#### Prompt:
From the source extract on Hive partition locations, list every partition that the "alter table mytable add" statement adds, giving the dt date and the type of each, in the order they appear.

How to list HDFS location of all the partitions in a hive table?

Using the command:
describe formatted my_table partition my_partition
we are able to list the metadata including hdfs location of the partition my_partition in my_table. But how can we get an output with 2 columns:
Partition | Location
which would list all the partitions in my_table and their hdfs locations?
Query the metastore.
Demo
Hive
create table mytable (i int) partitioned by (dt date,type varchar(10))
;
alter table mytable add
partition (dt=date '2017-06-10',type='A')
partition (dt=date '2017-06-11',type='A')
partition (dt=date '2017-06-12',type='A')
partition (dt=date '2017-06-10',type='B')
partition (dt=date '2017-06-11',type='B')
partition (dt=date '2017-06-12',type='B')
;
Metastore (MySQL)

#### Listed records:
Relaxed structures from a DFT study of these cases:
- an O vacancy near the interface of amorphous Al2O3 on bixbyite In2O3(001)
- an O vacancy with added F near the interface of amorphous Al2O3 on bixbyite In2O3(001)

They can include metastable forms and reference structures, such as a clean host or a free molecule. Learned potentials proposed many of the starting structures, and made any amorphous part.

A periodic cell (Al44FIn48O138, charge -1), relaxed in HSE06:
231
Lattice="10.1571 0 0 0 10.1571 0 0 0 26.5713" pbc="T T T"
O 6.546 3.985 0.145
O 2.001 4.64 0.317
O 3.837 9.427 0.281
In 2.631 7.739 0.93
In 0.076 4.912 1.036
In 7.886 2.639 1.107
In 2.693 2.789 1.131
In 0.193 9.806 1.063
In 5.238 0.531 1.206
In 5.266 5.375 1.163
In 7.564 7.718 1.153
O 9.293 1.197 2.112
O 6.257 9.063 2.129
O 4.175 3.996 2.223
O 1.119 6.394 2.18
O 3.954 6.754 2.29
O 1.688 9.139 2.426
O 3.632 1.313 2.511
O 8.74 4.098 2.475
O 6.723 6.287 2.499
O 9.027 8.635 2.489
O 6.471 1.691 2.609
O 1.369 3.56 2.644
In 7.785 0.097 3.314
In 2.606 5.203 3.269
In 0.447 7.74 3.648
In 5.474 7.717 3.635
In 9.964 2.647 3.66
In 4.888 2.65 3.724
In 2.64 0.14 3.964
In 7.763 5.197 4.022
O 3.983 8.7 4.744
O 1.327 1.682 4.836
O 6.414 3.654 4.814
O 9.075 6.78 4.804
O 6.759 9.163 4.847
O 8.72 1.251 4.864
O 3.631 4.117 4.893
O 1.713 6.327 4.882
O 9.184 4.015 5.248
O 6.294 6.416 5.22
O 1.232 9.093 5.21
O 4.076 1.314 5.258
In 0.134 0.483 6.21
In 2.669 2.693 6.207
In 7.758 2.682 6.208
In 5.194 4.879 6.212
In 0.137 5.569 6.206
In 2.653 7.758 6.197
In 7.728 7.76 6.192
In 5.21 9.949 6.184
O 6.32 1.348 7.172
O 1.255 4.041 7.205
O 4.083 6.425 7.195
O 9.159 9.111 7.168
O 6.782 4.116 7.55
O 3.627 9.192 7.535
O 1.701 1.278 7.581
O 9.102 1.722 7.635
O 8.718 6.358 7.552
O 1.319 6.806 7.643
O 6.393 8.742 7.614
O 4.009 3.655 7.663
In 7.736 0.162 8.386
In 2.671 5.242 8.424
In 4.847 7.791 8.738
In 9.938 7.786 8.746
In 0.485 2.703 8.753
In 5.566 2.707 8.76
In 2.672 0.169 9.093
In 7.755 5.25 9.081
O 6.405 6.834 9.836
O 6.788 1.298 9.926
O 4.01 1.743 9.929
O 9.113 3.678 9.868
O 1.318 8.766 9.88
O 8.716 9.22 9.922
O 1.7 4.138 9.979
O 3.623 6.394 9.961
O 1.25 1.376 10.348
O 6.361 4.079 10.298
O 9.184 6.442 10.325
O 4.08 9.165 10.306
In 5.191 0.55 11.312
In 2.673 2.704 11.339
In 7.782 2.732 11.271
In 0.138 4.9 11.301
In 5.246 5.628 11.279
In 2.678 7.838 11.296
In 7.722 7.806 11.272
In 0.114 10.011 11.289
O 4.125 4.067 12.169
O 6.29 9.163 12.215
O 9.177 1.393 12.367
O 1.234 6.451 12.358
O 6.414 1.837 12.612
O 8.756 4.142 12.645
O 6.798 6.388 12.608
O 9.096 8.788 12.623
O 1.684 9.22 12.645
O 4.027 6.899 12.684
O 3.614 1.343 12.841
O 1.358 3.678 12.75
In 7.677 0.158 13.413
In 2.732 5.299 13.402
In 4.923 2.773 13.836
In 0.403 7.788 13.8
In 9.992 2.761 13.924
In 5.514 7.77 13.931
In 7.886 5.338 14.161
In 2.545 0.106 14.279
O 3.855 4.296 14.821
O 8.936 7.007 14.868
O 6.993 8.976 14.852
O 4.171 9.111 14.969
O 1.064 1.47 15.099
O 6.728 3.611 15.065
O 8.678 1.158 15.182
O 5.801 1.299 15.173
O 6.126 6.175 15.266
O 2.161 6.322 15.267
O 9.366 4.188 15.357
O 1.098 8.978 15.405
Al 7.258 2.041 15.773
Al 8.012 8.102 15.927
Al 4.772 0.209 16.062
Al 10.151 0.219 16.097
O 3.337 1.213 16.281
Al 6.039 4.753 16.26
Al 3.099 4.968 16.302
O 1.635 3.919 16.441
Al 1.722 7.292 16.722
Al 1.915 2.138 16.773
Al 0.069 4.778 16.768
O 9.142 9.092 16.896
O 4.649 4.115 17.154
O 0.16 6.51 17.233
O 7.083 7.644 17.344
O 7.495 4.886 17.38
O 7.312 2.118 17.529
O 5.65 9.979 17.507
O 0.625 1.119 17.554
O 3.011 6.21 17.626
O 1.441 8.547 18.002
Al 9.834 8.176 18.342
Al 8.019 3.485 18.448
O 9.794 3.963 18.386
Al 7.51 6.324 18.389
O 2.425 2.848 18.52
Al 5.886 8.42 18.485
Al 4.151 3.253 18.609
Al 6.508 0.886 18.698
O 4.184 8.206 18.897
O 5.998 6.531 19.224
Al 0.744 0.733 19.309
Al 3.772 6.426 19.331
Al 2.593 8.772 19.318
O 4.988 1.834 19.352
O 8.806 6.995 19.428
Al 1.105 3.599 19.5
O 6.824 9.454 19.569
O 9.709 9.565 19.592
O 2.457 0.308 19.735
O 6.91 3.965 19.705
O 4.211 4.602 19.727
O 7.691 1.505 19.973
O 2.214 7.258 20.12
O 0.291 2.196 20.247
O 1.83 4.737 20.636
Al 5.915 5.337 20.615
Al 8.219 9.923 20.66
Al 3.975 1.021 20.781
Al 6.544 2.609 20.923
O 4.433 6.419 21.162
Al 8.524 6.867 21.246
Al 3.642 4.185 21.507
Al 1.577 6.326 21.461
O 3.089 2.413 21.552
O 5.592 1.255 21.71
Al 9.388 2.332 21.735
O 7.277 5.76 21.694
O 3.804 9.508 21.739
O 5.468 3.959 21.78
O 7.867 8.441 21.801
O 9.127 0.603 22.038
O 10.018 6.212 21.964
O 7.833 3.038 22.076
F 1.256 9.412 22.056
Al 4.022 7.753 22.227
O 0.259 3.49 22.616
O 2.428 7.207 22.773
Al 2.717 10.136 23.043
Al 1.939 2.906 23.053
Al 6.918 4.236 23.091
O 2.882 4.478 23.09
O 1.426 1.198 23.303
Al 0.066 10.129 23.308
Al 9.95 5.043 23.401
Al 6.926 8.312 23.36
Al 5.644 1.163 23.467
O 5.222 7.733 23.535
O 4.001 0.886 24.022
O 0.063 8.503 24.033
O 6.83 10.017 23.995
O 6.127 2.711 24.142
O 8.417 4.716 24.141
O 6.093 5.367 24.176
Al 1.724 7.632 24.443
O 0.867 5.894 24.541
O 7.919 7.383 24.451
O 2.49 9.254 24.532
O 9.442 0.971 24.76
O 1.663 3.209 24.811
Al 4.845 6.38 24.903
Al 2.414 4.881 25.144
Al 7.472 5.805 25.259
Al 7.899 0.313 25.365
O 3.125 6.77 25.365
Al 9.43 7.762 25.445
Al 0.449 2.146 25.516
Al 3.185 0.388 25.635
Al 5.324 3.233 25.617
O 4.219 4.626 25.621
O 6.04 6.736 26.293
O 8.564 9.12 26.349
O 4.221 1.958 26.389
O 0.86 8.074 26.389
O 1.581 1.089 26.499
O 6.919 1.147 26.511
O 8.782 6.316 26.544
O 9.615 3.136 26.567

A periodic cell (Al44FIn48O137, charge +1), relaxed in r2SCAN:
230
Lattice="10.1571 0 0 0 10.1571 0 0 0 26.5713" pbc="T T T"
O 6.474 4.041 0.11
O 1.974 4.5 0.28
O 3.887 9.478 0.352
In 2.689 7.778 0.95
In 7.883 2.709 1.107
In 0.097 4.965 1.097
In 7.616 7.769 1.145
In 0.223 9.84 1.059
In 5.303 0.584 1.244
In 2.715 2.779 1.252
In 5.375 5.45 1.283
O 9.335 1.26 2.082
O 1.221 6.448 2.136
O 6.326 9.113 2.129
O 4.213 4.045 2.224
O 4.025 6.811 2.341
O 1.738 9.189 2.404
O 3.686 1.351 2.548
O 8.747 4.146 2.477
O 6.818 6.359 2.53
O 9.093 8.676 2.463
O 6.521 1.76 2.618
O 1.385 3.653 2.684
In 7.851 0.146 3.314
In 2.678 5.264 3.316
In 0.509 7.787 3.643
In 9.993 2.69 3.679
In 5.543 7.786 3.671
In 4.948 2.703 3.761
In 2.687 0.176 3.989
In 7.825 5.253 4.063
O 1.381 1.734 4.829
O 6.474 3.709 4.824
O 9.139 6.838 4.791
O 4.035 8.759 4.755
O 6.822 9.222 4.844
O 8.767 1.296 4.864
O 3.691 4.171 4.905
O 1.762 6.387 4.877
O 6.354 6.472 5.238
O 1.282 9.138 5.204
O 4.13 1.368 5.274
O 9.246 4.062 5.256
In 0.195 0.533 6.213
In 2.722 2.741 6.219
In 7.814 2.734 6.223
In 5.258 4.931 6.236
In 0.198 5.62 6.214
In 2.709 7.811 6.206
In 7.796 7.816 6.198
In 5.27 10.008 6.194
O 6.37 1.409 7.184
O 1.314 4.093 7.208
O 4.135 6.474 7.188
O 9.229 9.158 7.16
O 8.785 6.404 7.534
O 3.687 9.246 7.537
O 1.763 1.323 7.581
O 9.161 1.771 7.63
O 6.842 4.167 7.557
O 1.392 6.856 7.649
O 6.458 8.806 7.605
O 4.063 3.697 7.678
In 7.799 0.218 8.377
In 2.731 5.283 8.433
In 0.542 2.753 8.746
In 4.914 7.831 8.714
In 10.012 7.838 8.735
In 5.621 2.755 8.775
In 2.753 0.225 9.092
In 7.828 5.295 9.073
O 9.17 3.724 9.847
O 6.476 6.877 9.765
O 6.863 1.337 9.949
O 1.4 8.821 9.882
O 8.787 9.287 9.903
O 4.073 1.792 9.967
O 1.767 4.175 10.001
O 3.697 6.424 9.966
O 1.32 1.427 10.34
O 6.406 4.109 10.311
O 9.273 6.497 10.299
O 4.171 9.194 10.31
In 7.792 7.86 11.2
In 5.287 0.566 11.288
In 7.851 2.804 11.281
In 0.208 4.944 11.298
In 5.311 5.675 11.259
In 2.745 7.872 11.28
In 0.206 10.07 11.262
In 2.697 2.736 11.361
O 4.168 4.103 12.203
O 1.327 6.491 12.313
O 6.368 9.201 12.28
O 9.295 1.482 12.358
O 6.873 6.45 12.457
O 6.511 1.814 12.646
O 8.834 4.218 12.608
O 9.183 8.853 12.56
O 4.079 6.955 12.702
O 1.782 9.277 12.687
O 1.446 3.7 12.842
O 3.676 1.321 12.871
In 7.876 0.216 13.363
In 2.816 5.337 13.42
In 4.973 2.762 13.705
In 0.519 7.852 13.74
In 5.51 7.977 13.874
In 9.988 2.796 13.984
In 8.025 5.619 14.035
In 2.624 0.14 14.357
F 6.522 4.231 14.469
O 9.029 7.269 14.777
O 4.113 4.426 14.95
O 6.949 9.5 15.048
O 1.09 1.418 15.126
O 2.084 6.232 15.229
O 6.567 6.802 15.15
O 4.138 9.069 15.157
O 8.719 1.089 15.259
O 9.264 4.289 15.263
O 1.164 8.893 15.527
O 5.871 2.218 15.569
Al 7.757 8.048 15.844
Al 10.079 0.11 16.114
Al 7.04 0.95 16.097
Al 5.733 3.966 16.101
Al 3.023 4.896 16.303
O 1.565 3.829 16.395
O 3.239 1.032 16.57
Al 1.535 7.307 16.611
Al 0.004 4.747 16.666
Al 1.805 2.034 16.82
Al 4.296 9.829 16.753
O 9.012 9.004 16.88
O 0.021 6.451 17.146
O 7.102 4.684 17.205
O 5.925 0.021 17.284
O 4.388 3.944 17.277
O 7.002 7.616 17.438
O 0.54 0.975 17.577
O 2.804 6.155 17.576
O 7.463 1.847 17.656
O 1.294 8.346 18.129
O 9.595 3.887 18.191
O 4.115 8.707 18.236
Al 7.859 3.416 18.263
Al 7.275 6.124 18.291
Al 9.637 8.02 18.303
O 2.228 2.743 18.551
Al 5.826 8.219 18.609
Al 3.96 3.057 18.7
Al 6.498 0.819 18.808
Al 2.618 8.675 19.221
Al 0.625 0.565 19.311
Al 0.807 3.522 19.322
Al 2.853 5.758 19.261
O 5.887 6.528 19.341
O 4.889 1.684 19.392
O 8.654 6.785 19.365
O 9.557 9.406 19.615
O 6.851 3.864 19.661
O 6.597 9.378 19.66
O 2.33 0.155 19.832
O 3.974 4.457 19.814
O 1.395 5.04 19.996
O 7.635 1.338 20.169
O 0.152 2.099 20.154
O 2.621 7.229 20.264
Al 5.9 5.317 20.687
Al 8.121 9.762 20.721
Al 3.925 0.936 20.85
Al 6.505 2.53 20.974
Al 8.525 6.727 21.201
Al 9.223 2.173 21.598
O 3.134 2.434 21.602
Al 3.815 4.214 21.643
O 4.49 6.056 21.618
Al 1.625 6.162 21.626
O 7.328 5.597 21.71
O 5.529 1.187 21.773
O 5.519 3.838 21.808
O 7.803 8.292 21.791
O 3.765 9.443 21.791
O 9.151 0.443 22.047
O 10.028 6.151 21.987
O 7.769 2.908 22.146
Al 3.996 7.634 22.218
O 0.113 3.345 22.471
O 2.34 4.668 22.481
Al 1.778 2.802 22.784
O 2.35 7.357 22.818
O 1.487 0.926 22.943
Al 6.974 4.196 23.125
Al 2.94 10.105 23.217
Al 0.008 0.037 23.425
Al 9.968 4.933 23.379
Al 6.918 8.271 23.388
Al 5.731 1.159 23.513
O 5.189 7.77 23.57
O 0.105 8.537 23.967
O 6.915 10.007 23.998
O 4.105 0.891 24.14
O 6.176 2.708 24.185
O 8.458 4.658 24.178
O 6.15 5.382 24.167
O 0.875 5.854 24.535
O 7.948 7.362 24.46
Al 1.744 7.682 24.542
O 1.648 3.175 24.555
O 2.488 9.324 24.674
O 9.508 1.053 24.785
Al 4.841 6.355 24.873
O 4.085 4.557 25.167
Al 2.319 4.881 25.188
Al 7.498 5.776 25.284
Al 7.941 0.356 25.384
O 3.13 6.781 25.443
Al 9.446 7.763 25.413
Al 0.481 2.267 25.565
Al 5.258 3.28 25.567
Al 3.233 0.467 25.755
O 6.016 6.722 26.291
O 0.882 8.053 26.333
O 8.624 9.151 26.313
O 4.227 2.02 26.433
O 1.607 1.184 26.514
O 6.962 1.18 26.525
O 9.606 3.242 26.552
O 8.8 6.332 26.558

...

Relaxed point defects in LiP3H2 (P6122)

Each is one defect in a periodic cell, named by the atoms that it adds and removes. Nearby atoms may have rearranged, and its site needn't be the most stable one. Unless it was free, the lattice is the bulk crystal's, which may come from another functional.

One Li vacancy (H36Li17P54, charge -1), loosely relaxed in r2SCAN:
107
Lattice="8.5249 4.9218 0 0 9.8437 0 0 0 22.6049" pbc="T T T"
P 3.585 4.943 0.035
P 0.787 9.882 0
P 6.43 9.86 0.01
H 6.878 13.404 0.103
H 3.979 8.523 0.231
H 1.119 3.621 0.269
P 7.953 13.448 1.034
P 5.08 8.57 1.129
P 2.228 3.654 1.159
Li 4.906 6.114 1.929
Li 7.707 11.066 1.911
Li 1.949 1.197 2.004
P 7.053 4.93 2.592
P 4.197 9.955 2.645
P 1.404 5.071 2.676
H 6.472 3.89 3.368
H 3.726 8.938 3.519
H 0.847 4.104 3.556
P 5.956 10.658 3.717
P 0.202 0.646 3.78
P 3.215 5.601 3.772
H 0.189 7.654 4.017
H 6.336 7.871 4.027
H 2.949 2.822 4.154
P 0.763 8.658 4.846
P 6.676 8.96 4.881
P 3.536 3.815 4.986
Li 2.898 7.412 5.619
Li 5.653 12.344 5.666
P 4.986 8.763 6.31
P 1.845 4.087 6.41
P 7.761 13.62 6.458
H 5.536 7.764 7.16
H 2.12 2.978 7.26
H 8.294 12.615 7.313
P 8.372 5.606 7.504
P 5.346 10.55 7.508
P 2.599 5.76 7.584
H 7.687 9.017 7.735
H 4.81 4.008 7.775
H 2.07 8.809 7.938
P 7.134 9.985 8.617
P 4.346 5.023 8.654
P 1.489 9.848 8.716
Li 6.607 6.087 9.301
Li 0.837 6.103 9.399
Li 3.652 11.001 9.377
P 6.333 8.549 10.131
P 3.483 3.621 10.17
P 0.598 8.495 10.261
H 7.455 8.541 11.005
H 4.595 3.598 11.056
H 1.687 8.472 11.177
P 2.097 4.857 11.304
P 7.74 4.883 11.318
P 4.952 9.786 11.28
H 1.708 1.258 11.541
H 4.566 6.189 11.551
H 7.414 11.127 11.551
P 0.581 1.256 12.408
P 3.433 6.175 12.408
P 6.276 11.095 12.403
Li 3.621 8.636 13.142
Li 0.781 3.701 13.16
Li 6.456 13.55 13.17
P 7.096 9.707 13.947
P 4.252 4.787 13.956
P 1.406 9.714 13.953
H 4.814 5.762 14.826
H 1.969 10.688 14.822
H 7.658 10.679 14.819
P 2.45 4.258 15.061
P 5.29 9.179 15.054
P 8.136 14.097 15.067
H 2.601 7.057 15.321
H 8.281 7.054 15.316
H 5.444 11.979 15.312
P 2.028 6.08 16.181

#### The completed task:
- dt 2017-06-10, type A
- dt 2017-06-11, type A
- dt 2017-06-12, type A
- dt 2017-06-10, type B
- dt 2017-06-11, type B
- dt 2017-06-12, type B